The emission rate should scale with audio energy. In your animation loop:

function animate() {
  requestAnimationFrame(animate);
  const delta = clock.getDelta();
  const t = clock.getElapsedTime();

  const freqData = analyser.getFrequencyData();
  const bass = getBassEnergy(freqData);
  const treble = getTrebleEnergy(freqData);
  const avg = analyser.getAverageFrequency() / 255;

  // emit more particles when music is louder
  const emitCount = Math.floor(avg * 40);
  emitParticles(emitCount, bass, treble);
  updateParticles(delta, bass);

  updateEnvironment(freqData, t);

  controls.update();
  renderer.render(scene, camera);
}

Quiet passages emit maybe 2-3 particles per frame. A bass drop fires 30+. The particles burst outward from the central sphere, creating a pulsing cloud that expands and contracts with the music's dynamics. Additive blending means overlapping particles get brighter, so dense burst moments glow hot.

Reactive ShaderMaterial

For the most intimate audio-visual coupling, pass frequency data directly into a shader as uniforms. The shader can do things JavaScript can't do per-pixel -- frequency-dependent fresnel glow, bass-driven displacement, spectral color mapping:

const reactiveMat = new THREE.ShaderMaterial({
  vertexShader: `
    uniform float uBass;
    uniform float uTreble;
    uniform float uTime;

    varying vec3 vNormal;
    varying vec3 vPosition;

    void main() {
      vNormal = normalize(normalMatrix * normal);

      // bass displacement: push vertices outward
      vec3 displaced = position + normal * uBass * 0.3;

      // treble adds high-freq ripple
      displaced += normal * sin(position.y * 10.0 + uTime * 3.0) * uTreble * 0.08;

      vPosition = displaced;
      gl_Position = projectionMatrix * modelViewMatrix * vec4(displaced, 1.0);
    }
  `,
  fragmentShader: `
    uniform float uBass;
    uniform float uTreble;
    uniform float uTime;

    varying vec3 vNormal;
    varying vec3 vPosition;

    void main() {
      // fresnel edge glow pulses with treble
      vec3 viewDir = normalize(cameraPosition - vPosition);
      float fresnel = 1.0 - abs(dot(viewDir, vNormal));
      fresnel = pow(fresnel, 2.0);

      // base color shifts with bass
      vec3 baseColor = mix(
        vec3(0.1, 0.15, 0.4),  // cool blue when quiet
        vec3(0.8, 0.2, 0.1),   // hot red on bass hit
        uBass
      );

      // edge glow color tracks treble
      vec3 glowColor = vec3(0.3, 0.6, 1.0) * (1.0 + uTreble * 2.0);

      vec3 col = mix(baseColor, glowColor, fresnel * (0.5 + uTreble));

      gl_FragColor = vec4(col, 1.0);
    }
  `,
  uniforms: {
    uBass: { value: 0 },
    uTreble: { value: 0 },
    uTime: { value: 0 }
  }
});

const reactiveSphere = new THREE.Mesh(
  new THREE.IcosahedronGeometry(1.5, 6),
  reactiveMat
);
reactiveSphere.position.set(0, 2, 0);
scene.add(reactiveSphere);

// in the animation loop:
reactiveMat.uniforms.uBass.value = bass;
reactiveMat.uniforms.uTreble.value = treble;
reactiveMat.uniforms.uTime.value = t;

The icosahedron inflates on bass hits (vertices pushed along their normals), ripples with treble (high-frequency sine displacement), shifts from cold blue to hot red with bass energy, and glows at the edges when treble is high. Every visual aspect responds to a different part of the spectrum. The result is a shape that feels like it's alive and breathing the music.
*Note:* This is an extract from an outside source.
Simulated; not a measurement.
{"formula": "SrNb2O6", "space_group": "P2_1/c", "property": "point defect", "of": {"defect": "Li on Sr's site"}, "method": {"name": "DD-RSH-CAM supercell at one k-point, with the atoms held where r²SCAN left them after a search in PBEsol, and corrected for its size", "program": "VASP 6.6.1, with our DFT code for the band gap and the permittivities, and pydefect 0.10.1 for the correction", "known_error": "Four deep acceptors' levels were 0.4 to 1.2 eV deeper than measured."}, "notes": ["Charges from +3 to −1 were calculated, in a supercell of 72 atoms whose images lie 9.5 Å apart. There, at one mean-value k-point, away from Γ, VASP relaxed 16 defect structures with PBEsol, and then, with r²SCAN, the best at each charge that the defect held. A relaxation stops, often at its first step in the second functional, once it is predicted to gain under 4 meV more in the first or 8 meV in the second, and that gain is counted. One that runs out of steps may have up to 50 meV left. The size correction (after Kumagai and Oba) uses a static permittivity of 16 to 51 by axis.", "VASP then ran DD-RSH-CAM on six of the defect's structures and on the perfect cell, with the atoms held. Those are the states that were stable in r²SCAN or might become so, and the hybrid hasn't tested any other charge. The valence-band top is the perfect cell's highest level, moved by r²SCAN's step from its k-point to the true top, and the gap of 5.6 eV is DD-RSH-CAM's by our DFT code. DD-RSH-CAM's share of exact exchange falls from 100% at short range to 21% at long range, which is the inverse of the crystal's electronic permittivity, and is half way between at 0.3 Å. Where a band edge is made of d levels whose shell isn't full, DD-RSH-CAM's gap can be far too wide: by 1 to 3 eV in the monoxides from MnO to NiO (Liu et al., 2020, J. Phys.: Condens. Matter 32, 015502). In our tests it is 0.7 eV too wide in TiO₂, whose shell is empty, and in LiCoO₂, whose cobalt has no moment, it is 6.5 eV where HSE06 gives 4.2.", "The remaining notes are on the crystal's structure and ground state.", "In a wide-gap oxide of Ti, V, Nb, Ta, Mo or W, the gap in r²SCAN is typically 0 to 15% below the measured edge of absorption, by our tests."], "caution": "Some of these results are doubtful; see the notes after them.", "values": {"host_band_gap_eV": 5.62, "stable_charges": null, "transition_levels": [{"charges": "+3/+2", "above_valence_band_eV": 1.68, "below_conduction_band_eV": 3.94}, {"charges": "+2/0", "above_valence_band_eV": null, "below_conduction_band_eV": null}, {"charges": "0/-1", "above_valence_band_eV": 2.14, "below_conduction_band_eV": 3.48}]}, "structure": {"cell": {"a": 7.717, "b": 5.601, "c": 11.046, "beta": 90.32}, "sites": [["Sr", "4e", 0.2499, 0.0352, 0.0391], ["Nb", "4e", 0.0122, 0.5258, 0.144], ["Nb", "4e", 0.4765, 0.0336, 0.3573], ["O", "4e", 0.0336, 0.7187, 0.9743], ["O", "4e", 0.0483, 0.6373, 0.712], ["O", "4e", 0.2486, 0.1408, 0.3711], ["O", "4e", 0.2508, 0.0328, 0.6462], ["O", "4e", 0.4491, 0.6421, 0.7129], ["O", "4e", 0.4668, 0.7195, 0.9743]], "relaxed_in": "r²SCAN", "starting_structure": "a measured one from the Crystallography Open Database"}, "ground_state": {"method": "r²SCAN", "program": "our DFT code", "energy_above_hull_meV_per_atom": 0, "magnetic_order": "none"}, "notes_on_the_results": {"notes": ["The study in r²SCAN has these doubts. The closed shell at a charge of +1 came out unstable beside a stable open one, from whose structure it wasn't started. So a lower form or spin of it may have been missed, and its energy and levels aren't settled. The hybrid ran only on its structures, so a level beside a charge of +1 isn't settled here either.", "As the Fermi level rises through the gap, the defect's charge seems to go from +3 to +2, then 0, then −1. (+3/+2) lies 1.68 eV above the valence-band top and 3.94 eV below the conduction-band bottom. (+2/0) isn't settled, and came out 2.12 eV above the valence-band top and 3.49 eV below the conduction-band bottom. It takes more than one electron at once (negative U), and there the charge +1 lies 0.58 eV higher. (0/−1) lies 2.14 eV above the valence-band top and 3.48 eV below the conduction-band bottom.", "Counting from the valence-band top, the study from r²SCAN's energies, in HSE06's gap of 4.5 eV, has (+3/+2) at 1.08 eV; (+2/−1) at 1.17 eV. That puts (+3/+2) 3.45 eV and (+2/−1) 3.37 eV below HSE06's conduction-band bottom. Not all of that study's levels are settled.", "At a charge of −1, it has 3 O at 2.07 to 2.39 Å, where Sr had 8 O at 2.54 to 2.69 Å (of which 5 O are now 2.94 to 3.52 Å away), and lies 0.8 Å off the site. At a charge of 0, with one unpaired electron and 74% of the atoms' spin on one O, it has 3 O at 1.97 to 2.43 Å, where Sr had 8 O at 2.54 to 2.69 Å (of which 5 O are now 2.98 to 3.57 Å away), and lies 0.9 Å off the site. At a charge of +2, with one unpaired electron and 76% of the atoms' spin on one O, it has 5 O at 2.04 to 2.69 Å, where Sr had 8 O at 2.54 to 2.69 Å (of which 3 O are now 2.83 to 3.13 Å away), and lies 0.8 Å off the site, and one O atom has moved 1.9 Å towards the defect's site. At a charge of +3, it has 6 O at 1.99 to 2.85 Å, where Sr had 8 O at 2.54 to 2.69 Å (of which 2 O are now 3.01 to 3.23 Å away), and lies 0.8 Å off the site, and one O atom has moved 2.1 Å off its site.", "At a charge of +3, DD-RSH-CAM leaves a force of 2.1 eV/Å, net of any in the perfect cell, on an atom, so that state might gain up to some tenths of an eV by relaxing.", "Places off the site weren't searched at a charge of −1, and so small an ion may lie lower at one. This Li has no valence electron left to give once the defect's charge is −1, so at +3 the further holes are on the host's atoms, some of which may have formed a new bond. Only the nearest neighbours are listed, so longer bonds may be left out."]}, "run_times": {"this_property": ["Our DFT code, r²SCAN DFPT permittivity and Born charges with their ground state (36 atoms, 24 k-points, further k-points of its own for the field's response): 39 s on 16 vCPUs (AMD EPYC).", "Our DFT code, RPA@r²SCAN dielectric matrix at one q-point with its ground state (36 atoms, 2 k-points, 1,992 empty bands, 150 eV screening cutoff): 88 s on 16 vCPUs (AMD EPYC).", "Our DFT code, DD-RSH-CAM single point (36 atoms, 18 k-points): 3.2 min on 16 vCPUs (AMD EPYC).", "Our DFT code, r²SCAN single point, 2 runs (36 atoms): 22 s (24 k-points) and 54 s (90 k-points) on 4 vCPUs (Intel Xeon 6975P-C).", "Our DFT code, HSE06 single point (36 atoms, 18 k-points): 1.7 min on 16 vCPUs (AMD EPYC 9R45).", "Our DFT code, r²SCAN single point with band energies (36 atoms, 48 k-points, bands at 4 k-points): 35 s on 4 vCPUs (Intel Xeon 6975P-C).", "Our DFT code, r²SCAN DFPT Γ-point phonons, permittivity and Born charges with their ground state (36 atoms, 24 k-points, further k-points of its own for the field's response): 7 s on one H100 GPU.", "pydefect, finite-size charge corrections, 30 runs: 2 to 3 s each on 4 vCPUs, summing to 70 s.", "Its runs, timed or not, include those on the perfect crystal, and the semilocal search for the defect's structures."]}}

Icosahedron subdivision level 6 gives enough vertices for smooth displacement. Lower levels (3-4) would show visible faceting when the bass pushes vertices around. The normals are smooth enough that the fresnel effect reads cleanly. For even smoother results you could use SphereGeometry with high segment counts, but icosahedron at level 6 has more evenly distributed vertices which displaces more uniformly.
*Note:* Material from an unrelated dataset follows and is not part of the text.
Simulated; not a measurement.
{"material": "amorphous Ge₁₉Sb₁₇Se₆₄", "nominal_atomic_percent": {"Ge": 19.0, "Sb": 17.0, "Se": 64.0}, "how_its_cells_were_made": "A learned potential (a NEP) cooled 6 melts of about 100 atoms (starting temperature 1200 K) at 0.7 K/ps, under 0.3 GPa, and another, PET-MAD, annealed them. VASP, in r²SCAN+rVV10 without spin, then relaxed each glass's atoms and volume at 0 K. The melts were cooled under a load, which was chosen to bring six trial glasses near their measured densities. So fast a quench leaves more disorder than a real glass has, and the composition may really crystallise or unmix.", "cell": "Number 6 of 6. One cell's values scatter about the glass's.", "atoms_in_the_cell": {"Ge": 19, "Sb": 18, "Se": 65}, "structure": {"method": "A learned potential's quench, last relaxed in r²SCAN+rVV10 by our DFT code.", "cubic_cell_side_angstrom": 14.562, "positions_angstrom": {"Ge": [[12.87, 8.45, 3.49], [8.04, 2.92, 13.88], [12.57, 7.27, 6.75], [4.34, 7.33, 9.88], [3.6, 2.02, 3.09], [6.22, 8.01, 7.56], [8.76, 6.13, 12.88], [10.73, 1.29, 4.12], [10.87, 11.6, 8.48], [2.57, 10.98, 9.74], [0.19, 13.84, 14.33], [12.58, 5.89, 10.23], [1.1, 6.88, 4.95], [14.49, 4.56, 7.51], [7.22, 11.81, 13.79], [7.92, 7.7, 0.72], [9.39, 3.93, 10.18], [4.5, 14.21, 9.37], [5.22, 14.17, 1.96]], "Sb": [[1.39, 0.47, 11.38], [8.17, 11.92, 6.33], [12.53, 11.32, 1.86], [0.02, 12.88, 7.78], [3.9, 14.13, 5.96], [6.99, 4.57, 6.21], [1.76, 8.93, 1.91], [7.75, 8.11, 4.22], [13.6, 9.79, 9.98], [3.39, 3.39, 9.92], [10.19, 13.63, 12.88], [8.29, 4.46, 2.69], [8.68, 13.34, 2.75], [3.47, 10.44, 13.82], [1.21, 2.7, 0.39], [8.47, 0.62, 9.63], [12.08, 1.88, 0.7], [14.38, 1.71, 5.41]], "Se": [[2.57, 0.22, 8.2], [13.56, 0.36, 12.6], [8.06, 12.69, 11.7], [8.14, 6.67, 7.17], [2.41, 14.13, 13.6], [11.25, 3.25, 2.79], [14.03, 10.5, 3.86], [9.54, 11.31, 4.19], [11.77, 3.67, 10.37], [6.25, 8.77, 9.8], [9.9, 13.59, 7.6], [4.25, 6.67, 7.59], [9.53, 6.69, 2.22], [6.0, 9.84, 13.35], [2.99, 7.93, 4.05], [5.66, 1.98, 1.9], [9.15, 11.44, 0.47], [11.93, 1.45, 6.14], [11.53, 7.63, 8.88], [0.29, 5.83, 9.48], [2.9, 7.96, 14.32], [6.69, 6.02, 14.14], [2.55, 8.74, 10.62], [3.4, 10.94, 1.82], [0.15, 8.3, 6.59], [0.7, 11.69, 10.99], [8.65, 6.16, 10.5], [4.57, 12.09, 10.47], [14.12, 6.45, 3.2], [7.71, 2.71, 11.36], [9.3, 8.37, 13.46], [11.52, 11.18, 10.71], [10.79, 0.5, 10.71], [9.01, 2.79, 8.11], [6.19, 5.83, 3.93], [9.29, 4.24, 5.07], [1.74, 4.84, 6.0], [6.02, 9.56, 5.8], [4.56, 1.27, 11.13], [11.44, 14.16, 2.65], [4.22, 5.46, 11.36], [12.44, 4.93, 6.43], [9.19, 0.85, 14.54], [14.31, 11.54, 14.51], [0.57, 13.77, 5.36], [13.93, 8.61, 12.29], [0.1, 2.26, 7.97], [2.17, 3.82, 2.55], [6.04, 12.9, 3.73], [10.09, 4.38, 13.74], [1.4, 3.08, 11.54], [2.88, 14.38, 2.5], [9.16, 10.05, 7.86], [14.42, 0.74, 1.72], [2.0, 11.17, 7.44], [5.78, 13.67, 14.27], [6.04, 14.37, 7.58], [6.58, 9.05, 2.09], [12.41, 6.82, 12.39], [11.94, 8.83, 1.35], [11.16, 8.25, 5.14], [8.52, 0.73, 4.66], [13.66, 4.07, 0.14], [12.68, 11.2, 6.99], [3.88, 2.11, 5.43]]}}, "density": {"method": "The volume that VASP's r²SCAN+rVV10 gave after the learned potential's quench.", "known_error": "It was about 4% under the measured density in 32 chalcogenide glasses and films.", "g_per_cm3": 4.68}, "thermal_conductivity": {"method": "Calculated by the harmonic theory of Allen and Feldman, in r²SCAN+rVV10 without spin, by our plane-wave PAW DFT code. That relaxed the cell's atoms again at its volume, to 0.003 eV/Å, and found its force constants by perturbation theory, at 300 eV and Γ. They were interpolated to 4×4×4 wavevectors, with the long-ranged forces of the Born charges. A mode's diffusivity sums its couplings to the others by the heat flux, and we gave that sum's delta function a Gaussian's standard deviation of 0.37 meV, which is four spacings of the lower half of the modes. The modes have Bose–Einstein statistics, and the structure is frozen at every temperature. Anharmonicity, the long free paths of sound waves, any electrons' heat and a film's interfaces are left out.", "known_error": "It usually reads low, and it failed its check on changes. For about 35 chalcogenide glasses and films at room temperature, it gave a median of about 0.75 of the measured value, and 0.6 to 1.15 for eight in ten. Most bulk selenides read about 0.7, as did Ge₂Sb₂Te₅, the best-measured film, while one laboratory's films and two Te-rich glasses mostly read high. It followed the changes among bulk Ge–Ga–Se glasses, but among like tellurides it did worse than assuming none. Other temperatures are unchecked, and many such glasses soften or crystallise below 600 K.", "cautions": ["Some of these results are doubtful; see the notes after them."], "at_300_k_w_per_m_k": 0.147, "along_x_y_and_z_at_300_k_w_per_m_k": [0.139, 0.16, 0.143], "by_temperature_w_per_m_k": {"100 K": 0.133, "150 K": 0.141, "200 K": 0.145, "250 K": 0.146, "300 K": 0.147, "400 K": 0.148, "500 K": 0.149, "600 K": 0.149}, "notes_on_the_results": {"cautions": ["In this cell, some interpolated modes away from Γ are imaginary, and are left out."]}}, "dielectric_response": {"method": "Perturbation theory in r²SCAN+rVV10 by our DFT code, on one shifted k-point, with the ions' part from the harmonic modes at Γ. One soft mode can dominate that part in a cell.", "known_error": "These weren't checked against measurements, and defect levels in a quenched cell's gap can inflate them. In 99 chalcogenide cells the electronic constant was a median 6% above that of a method in VASP, and the static one 9%. In this cell, the program warned that the k-points may be too few for this response.", "electronic_dielectric_constant": 7.9, "static_dielectric_constant": 19.3, "mean_born_charges_e": {"Ge": 2.46, "Sb": 3.0, "Se": -1.55}}, "run_times": ["r²SCAN+rVV10 relaxation, perturbation theory with a field and Allen–Feldman sums in our DFT code (102 atoms): 1,161 s on 16 vCPUs (AMD EPYC)."]}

Spatial audio: sound in 3D space

Three.js supports positional audio through THREE.PositionalAudio. Instead of the sound coming from everywhere equally (like THREE.Audio), it's attached to an object in the scene. As the camera moves closer, the sound gets louder. Move away, it fades. Pan left and you hear it in the left ear. The same spatial processing that games use for footsteps and ambient effects.
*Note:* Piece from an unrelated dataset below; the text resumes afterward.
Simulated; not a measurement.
{"formula": "TiTa2Al2", "space_group": "P4/mbm", "property": "relaxed structure and formation energy", "method": {"name": "r²SCAN", "program": "dft", "known_error": "On alloys and other crystals with few anions or none in our tests, it missed measured formation enthalpies by 0.05 eV per atom and volumes by 1.5% on average. Its competing phases and elements may have used any of our builds. Put on one zero, their energies agreed within 0.13 meV per atom in nine of ten, but about one magnetic run in fifty ended in another state."}, "notes": ["A learned potential took the relaxation's first steps, and DFT finished it. No distortion of lower symmetry was looked for, except any that an order of spins or orbitals brings, so the crystal may be unstable against one.", "The values with spin–orbit coupling rest on a further run, with no atom moved. All the others leave it out.", "The hull is built from a list of measured and predicted phases of these elements, in the same method. Most of those were relaxed by a learned potential and then loosely by DFT, which in a few left the potential's cell as it was.", "In our tests the cohesive energies of 22 transition metals missed by 0.4 eV per atom on average, and a compound carries its elements' errors in proportion.", "The states at the Fermi level are averaged over about 0.1 eV.", "The formation energy is relative to ω-Ti (lower in r²SCAN than its usual form), bcc Ta and fcc Al.", "Our list of phases has no other structure of this formula, so none was compared."], "values": {"formation_energy_eV_per_atom": -0.249, "energy_above_hull_meV_per_atom": 110, "cohesive_energy_eV_per_atom": 5.8, "band_gap_eV": 0.0, "states_at_fermi_level_per_eV_per_atom": 0.55, "unenhanced_sommerfeld_coefficient_mJ_per_K2_per_mol_of_atoms": 1.3, "density_g_per_cm3": 9.19, "volume_Å3_per_atom": 16.76, "magnetic_order": "none", "formation_energy_with_spin_orbit_eV_per_atom": -0.249, "band_gap_with_spin_orbit_eV": 0.0, "states_at_fermi_level_with_spin_orbit_per_eV_per_atom": 0.56, "dimensions_of_bonding": 3, "is_polar": false, "nearest_neighbours_Å": {"Al–Al": 2.49, "Ta–Al": 2.63, "Ti–Al": 2.75}, "neighbours": {"Ti": "4 Al at 2.75 Å, 8 Ta at 3.10 Å and 2 Ti at 3.46 Å", "Ta": "6 Al (2 at 2.63 and 4 at 2.73 Å), 4 Ti at 3.10 Å and 3 Ta (1 at 3.41 and 2 at 3.46 Å)", "Al": "1 Al at 2.49 Å, 6 Ta (2 at 2.63 and 4 at 2.73 Å) and 2 Ti at 2.75 Å"}, "lowest_mixture_of_other_formulas": [{"formula": "Ta2Al", "space_group": "P4_2/mnm", "share_of_atoms": 0.6, "formation_energy_eV_per_atom": -0.302, "structure_is_from": "the Materials Project"}, {"formula": "TiAl", "space_group": "P4/mmm", "share_of_atoms": 0.4, "formation_energy_eV_per_atom": -0.444, "structure_is_from": "the Materials Project"}], "energy_above_that_mixture_meV_per_atom": 110}, "structure": {"cell": {"a": 6.964, "c": 3.456}, "sites": [["Ti", "2a", 0, 0, 0], ["Ta", "4h", 0.1729, 0.6729, 0.5], ["Al", "4g", 0.3736, 0.8736, 0]], "relaxed_in": "r²SCAN", "before_relaxation": {"source": "a calculated one from the Alexandria database", "space_group": "P4/mbm", "cell": {"a": 6.978, "c": 3.486}, "sites": [["Ti", "2a", 0, 0, 0], ["Ta", "4h", 0.1729, 0.6729, 0.5], ["Al", "4g", 0.3733, 0.8733, 0]]}}, "notes_on_the_results": {"notes": ["No lower state came from starting with parallel or opposed spins."]}, "run_times": {"relaxation_and_ground_state": ["The learned potential PET-MAD, first guess at the structure, which DFT may not use (10 atoms): 13 s on 4 vCPUs (AMD EPYC).", "r²SCAN single point, 10 runs: from 9 s (10 atoms, 180 k-points, spin-polarised, light settings) to 40 s (20 atoms, 96 k-points, spin-polarised, light settings) on 4 vCPUs, summing to 2.5 min.", "r²SCAN single point, 2 runs (20 atoms, spin-polarised, light settings): 6 s (90 k-points) and 8 s (96 k-points) on 16 vCPUs (AMD EPYC).", "r²SCAN relaxation (10 atoms, 216 k-points, 6 steps): 21 s on 4 vCPUs (Intel Xeon).", "r²SCAN single point with band energies (10 atoms, 252 k-points, bands at 148 k-points): 11 s on 16 vCPUs (Intel Xeon).", "r²SCAN single point with density of states (10 atoms, 108 k-points, 864-point k-mesh for the density of states): 11 s on 4 vCPUs (AMD EPYC).", "r²SCAN+SOC single point with density of states (10 atoms, 108 k-points, 864-point k-mesh for the density of states): 28 s on 16 vCPUs (Intel Xeon).", "Together these used 27 vCPU-minutes."]}}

// positional audio source attached to an object
const positionalSound = new THREE.PositionalAudio(listener);
audioLoader.load('ambient-loop.mp3', function (buffer) {
  positionalSound.setBuffer(buffer);
  positionalSound.setRefDistance(3);     // full volume within this distance
  positionalSound.setRolloffFactor(1.5); // how fast it fades with distance
  positionalSound.setLoop(true);
  positionalSound.play();
});

// attach to a visible object
const soundObject = new THREE.Mesh(
  new THREE.DodecahedronGeometry(0.4, 0),
  new THREE.MeshStandardMaterial({
    emissive: 0x44aaff,
    emissiveIntensity: 2.0
  })
);
soundObject.position.set(5, 2, -3);
soundObject.add(positionalSound);  // sound follows this mesh
scene.add(soundObject);

setRefDistance is the distance at which the sound is at full volume. Beyond that, it attenuates according to the rolloff factor. The listener (attached to the camera) determines the "ear" position and orientation. Three.js handles all the panning and volume math through the Web Audio API's PannerNode under the hood.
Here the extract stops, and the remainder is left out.